Mortimer v. Hanna
Decision Date | 26 October 1903 |
Citation | 35 So. 159,82 Miss. 645 |
Court | Mississippi Supreme Court |
Parties | JAMES E. MORTIMER ET AL. v. ANDREW J. HANNAH |
FROM the chancery court of Sunflower county. HON. CAREY C. MOODY Chancellor.
Hannah appellee, was complainant, and Mortimer and others appellants, were defendants in the court below. From a decree overruling defendants' demurrer to complainant's bill, the defendants appealed to the supreme court. The facts are stated in the opinion of the court.
Reversed and remanded.
J. Holmes Baker and Mayes & Longstreet, for appellants.
The main purpose of the contract was to get the four hundred acres cleared, the houses built, and the land deadened within the period of eight years, and the provision that the land should be cleared at the rate of fifty acres per annum is not vital.
The bill is filed to obtain a rescission of the contract, purely and simply on the ground that the lessees have not cleared the full one hundred acres, which was the ratable percentage of clearing for the years 1901 and 1902. There is no allegation in the bill of any willful or intentional default on the part of the lessee, nor does the bill set out any action by them which would indicate that they are not proceeding with the performance of their contract in good faith and diligently. Indeed, the bill avers that the lessees and those claiming through and under them, are in actual possession of the land under said contract.
The contract, by its stipulations, does not make the ratable clearing of fifty acres per annum a special or particular condition.
In order to get at the intent of the parties it is necessary and proper to consider the instrument as a whole, and to deduce from it its main purpose and scope. When we do this we see the mere matter of clearing any particular proportion or percentage of the land per annum is purely secondary, and that the vital and substantial purpose of the contract is to have all the work done within the stipulated period of eight years.

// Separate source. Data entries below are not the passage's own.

Simulation summary

At the SCAN+rVV10 level, a S$_\text{Br}$ center in YHBrI (P6$_{3}$mc) (1/8 substitution) (remark: doubtful: the moment doesn't fit the electron count, so bands are partly filled on this k-mesh) shows a theoretical widest gap near the Fermi level of 3.319 eV and a theoretical gap between filled and empty levels of 0.000 eV.

At the HSE06 hybrid DFT level, a V$_\text{Al}^{×}$ center (site 1 of 3) in In$_{4}$GaAl$_{3}$P$_{8}$ (Pm) (32-atom simulation cell) (remark: doubtful) shows a theoretical widest gap near the Fermi level of 0.765 eV, a net spin moment of the cell of 0.500 μB and a largest spin moment on one atom of 0.378 μB.

At the PBE0 level, PbBiO$_{2}$F (P2$_{1}$/m) shows a theoretical widest gap near the Fermi level of 3.896 eV and a theoretical gap between filled and empty levels of 3.896 eV.

According to HSE06 hybrid DFT, O substituting for F (next to 1 Mg and 2 Mn) in MgMnF4 (P21/c) (1 in 24) has a theoretical widest gap near the Fermi level of 3.093 eV, a theoretical gap between filled and empty levels of 3.093 eV, a net spin moment of the cell of 1 μB and a largest spin moment on one atom of 4.441 μB.

According to HSE06 hybrid DFT, a H$_\text{i}^{×}$ center in Rb$_{2}$ScInCl$_{6}$ (R$\bar{3}$) (30-atom simulation cell) has a theoretical widest gap near the Fermi level of 1.846 eV, a theoretical gap between filled and empty levels of 1.846 eV and a net spin moment of the cell of 1 μB.

According to WC, a Hg$_\text{Ga}$ center in GaBAs$_{2}$ (I$\bar{4}$2d) (1/16 substitution) has a theoretical widest gap near the Fermi level of 0.719 eV and a theoretical gap between filled and empty levels of 0.000 eV.

At the DFT (PBEsol) level, an Al$_\text{Zn}$ center (site 3 of 3) in ScZn$_{3}$InO$_{6}$ (R3m) (1/9 substitution) shows a theoretical widest gap near the Fermi level of 1.436 eV and a theoretical gap between filled and empty levels of 0.000 eV.

At the DFT (PBEsol) level, Pb$_{6}$S$_{2}$Se$_{3}$Te (P$\bar{3}$m1) shows a theoretical widest gap near the Fermi level of 0.250 eV and a theoretical gap between filled and empty levels of 0.250 eV.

DFT results

Calculations on the (110) surface plane of Hf7BiSi7BO32 (#111) with r²SCAN+rVV10 yield a VBM depth below vacuum (semi-local functional) of 8.03 eV and a χ (semilocal DFT) of 6.31 eV.

With r²SCAN+rVV10, we obtain for the (010) surface of Na2Bi2Ti3O10 (Pc) (against: CdTe) (remark: a learned potential puts a cut that couldn't be used 0.40 J/m² lower) a VBM depth below vacuum (semi-local functional) of 6.20 eV and a χ (semilocal DFT) of 3.27 eV.

Calculations on the (01-12) surface plane of PrCs2Te2I (#164) (against: GaAs) with r²SCAN+rVV10 (remark: 4f levels left out) yield a VBM depth below vacuum (semi-local functional) of 4.54 eV and a χ (semilocal DFT) of 2.70 eV.

With r²SCAN+rVV10, we obtain for the (0001) surface plane of V4Al3TlO16 (#148) a VBM depth below vacuum (semi-local functional) of 8.72 eV and a χ (semilocal DFT) of 6.21 eV.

The court will observe, in this connection, that no time is fixed prior to the end of eight years within which any of the tenant houses should be constructed. By the terms of the instrument the parties have the whole of eight years, or any part of the period, within which to build the houses, and yet the erection of tenant houses is just as essential to the profitable use of delta lands as is the clearing of the land itself.
Mr. Pomeroy, in the third volume of his Equity Jurisprudence (2d ed.), section 1408, says:
And in the third volume of the American & English Encyclopedia of Law, the text and note on page 914 asserts:
All the authorities agree that where an effort is made to rescind a contract of sale of land on the ground of default in some agreement connected with the sale, that the party seeking the rescission must show that the default was vital, willful and intentional.The bill in this case does not make any such averment.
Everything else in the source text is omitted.